Fair Prices to Growers
As part of Costa Rica´s unique model, and to ensure fair prices to growers for their product, a payment system has been developed called Settlement. How does this work?
Growers take their ripe coffee to a processor, who gives them a receipt and a cash advance, and then turns the beans into green coffee to sell in national or international markets. The Instituto del Café de Costa Rica (ICAFE) checks to make sure sales prices match international market conditions, using the New York Stock Exchange as reference. Beginning in October, every three months, processors submit Provisional Settlements to ICAFE, and adjust their payments to growers according to their quarterly sales.
After harvest and marketing, the processor pays growers the Final Settlement amount, which is the result of sales minus production costs and processor profit. ICAFE calculates this Final Settlement amount, supervises the marketing process and publicizes the minimum prices that processors must pay growers.
Café de Costa Rica is Protected by Geographical Designation:
In final support of the coffee production process and model, the world has recognized the geographical designation of “Café de Costa Rica.”
This allows distinguishing our product in the global marketplace, getting better prices and greater recognition for the effort and perseverance of the sector to produce the highest quality coffee.

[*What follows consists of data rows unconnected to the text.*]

DFT results

Formula & System & Functional & Remark & Electronic reaction energy [eV] & Reaction free energy with each gas at 1 bar (200 °C) [eV] & Reaction free energy with each gas at 1 bar (300 °C) [eV] & Reaction free energy with each gas at 1 bar (400 °C) [eV] \\
\hline
reaction Ru(MeCp)2(g) + 24 N2O(g) → Ru(s) + 12 CO2(g) + 7 H2(g) + 24 N2(g) & - & RPBE//rev-vdW-DF2 & this method missed its lab check, putting depositions too far uphill & -56.22 & -70.56 & -73.08 & -75.65 \\
reaction Rh(acac)(cod)(g) + 63/2 O3(g) → Rh(s) + 11 CO2(g) + 2 CO(g) + 63/2 O2(g) + 19/2 H2O(g) & acac: acetylacetonate, cod: 1,5-cyclooctadiene & rev-vdW-DF2 & this method missed its lab check, putting depositions too far uphill & -103.97 & -118.91 & -122.09 & -125.19 \\
the reaction Mo(PhEt)2(g) → Mo(s) + 3/2 cyclo[C(CHCH2)CHCHCHCHCH](g) + 2 C2H4(g) & PhEt: ethylbenzene & rev-vdW-DF2 & this method missed its lab check, putting depositions too far uphill & 1.72 & -0.67 & -1.13 & -1.58 \\
the reaction NbCp(CO)4(g) + Si2Cl6(g) + 23/6 H2(g) → NbSi2(s) + 5/3 CH3CCH(g) + 4 CO(g) + 6 HCl(g) & - & RPBE//rev-vdW-DF2 & this method missed its lab check, putting depositions too far uphill & 7.65 & 3.05 & 2.14 & 1.24 \\
reaction PtF6(g) + 3 SiH3CH3(g) → PtSi(s) + 2 SiF3CH3(g) + 9/2 H2(g) + CH3(g) & - & r2SCAN+rVV10//rev-vdW-DF2 & this method missed its lab check, putting depositions too far uphill & -16.99 & -19.02 & -19.40 & -19.78 \\
reaction Co(CO)3(NO)(g) + 9/2 SiH2I2(g) → CoSi2(s) + 5/2 SiI2(g) + 3 CO(g) + NH3(g) + H2O(g) + 4 HI(g) & - & rev-vdW-DF2 & this method missed its lab check, putting depositions too far uphill & 3.64 & -0.23 & -1.03 & -1.82 \\
reaction IrH(CO)4(g) + 9/4 O2(g) → Ir(s) + 4 CO2(g) + 1/2 H2O(g) & - & rev-vdW-DF2 & this method missed its lab check, putting depositions too far uphill & -11.40 & -11.60 & -11.67 & -11.75 \\
reaction Ti(CH3)2Cp2(g) + 7/2 [AlCl3]2(g) + 17/2 H2(g) → Al3Ti(s) + 2 AlCp(g) + 2 Al(CH3)Cl2(g) + 17 HCl(g) & - & rev-vdW-DF2 & this method missed its lab check, putting depositions too far uphill & 22.75 & 16.41 & 15.14 & 13.89 \\
reaction Ni(PF$_3$)$_4$(g) + 1/3 Si$_3$H$_8$(g) → NiSi(s) + 4 PF$_3$(g) + 4/3 H$_2$(g) & - & r2SCAN+rVV10//rev-vdW-DF2 & this method missed its lab check, putting depositions too far uphill & 1.44 & -1.55 & -2.11 & -2.65 \\
reaction Ru(Me-amd)2(CO)2(g) + 3 [AlH(CH3)2]2(g) → RuAl6(s) + 2 CH3CHNCH3(g) + CH2NH(g) + HCN(g) + 2 CO(g) + 3 H2(g) + 12 CH3(g) & Me-amd: N,N'-dimethylacetamidinate & rev-vdW-DF2 & this method missed its lab check, putting depositions too far uphill & 26.08 & 13.19 & 10.85 & 8.54 \\
reaction Ta(CH3)3Cl2(g) + 4 [Al(CH3)2Cl]2(g) → Al3Ta(s) + 5 Al(CH3)Cl2(g) + 14 CH3(g) & - & rev-vdW-DF2 & this method missed its lab check, putting depositions too far uphill & 28.60 & 17.33 & 15.30 & 13.29 \\
reaction RuSi(s) + SiH2I2(g) → 1/2 Ru2Si3(s) + 1/2 SiI4(g) + H2(g) & - & optB88-vdW//rev-vdW-DF2 & not checked against measurements & -0.41 & -0.57 & -0.60 & -0.63 \\
reaction 5 MoO2Br2(g) + 8 SiCl4(g) + 21 H2(g) → Mo5Si3(s) + 5 SiBr2Cl2(g) + 22 HCl(g) + 10 H2O(g) & - & RPBE//rev-vdW-DF2 & this method missed its lab check, putting depositions too far uphill & 9.89 & 8.21 & 7.47 & 6.76 \\
reaction 8 IrSi(s) + Si2H6(g) → 2 Ir4Si5(s) + 3 H2(g) & - & optB88-vdW//rev-vdW-DF2 & not checked against measurements & -1.35 & -2.13 & -2.28 & -2.42 \\
reaction Ti(CH3CH(CH3)O)4(g) + 2 SiH2I2(g) → TiSi2(s) + 4 CH3C(CH3)O(g) + 2 H2(g) + 4 HI(g) & - & rev-vdW-DF2 & this method missed its lab check, putting depositions too far uphill & 7.82 & 2.13 & 1.13 & 0.13 \\
reaction 5/8 WSi2(s) + WCl5(g) → 13/8 W(s) + 5/4 SiCl4(g) & - & RPBE//rev-vdW-DF2 & this method missed its lab check, putting depositions too far uphill & -2.33 & -2.37 & -2.37 & -2.38 \\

This certification of origin is fundamental in international markets, particularly in the European Union.
Ronald Peters Seevers is a graduate in Industrial Engineering from Purdue University, Indiana, U.S.A. He entered the coffee growing world in 1971 as Manager of Cafetalera Sarchí, S. A. He has been member of several boards of directors of companies related to the coffee sector, such as Compañía Costarricense del Café, S. A.; the National Coffee Growers Chamber (Cámara Nacional de Cafetaleros); the Costa Rican Coffee Institute (Instituto del Café de Costa Rica) and Grupo Financiero Cuscatlán de Costa Rica. Mr. Peters is currently Executive Director of the Instituto del Café de Costa Rica, a non-governmental public entity created by law responsible for regulating the national coffee growing sector and for guaranteeing a system equitable to all participants in the coffee industry: growers, processors, roasters and exporters.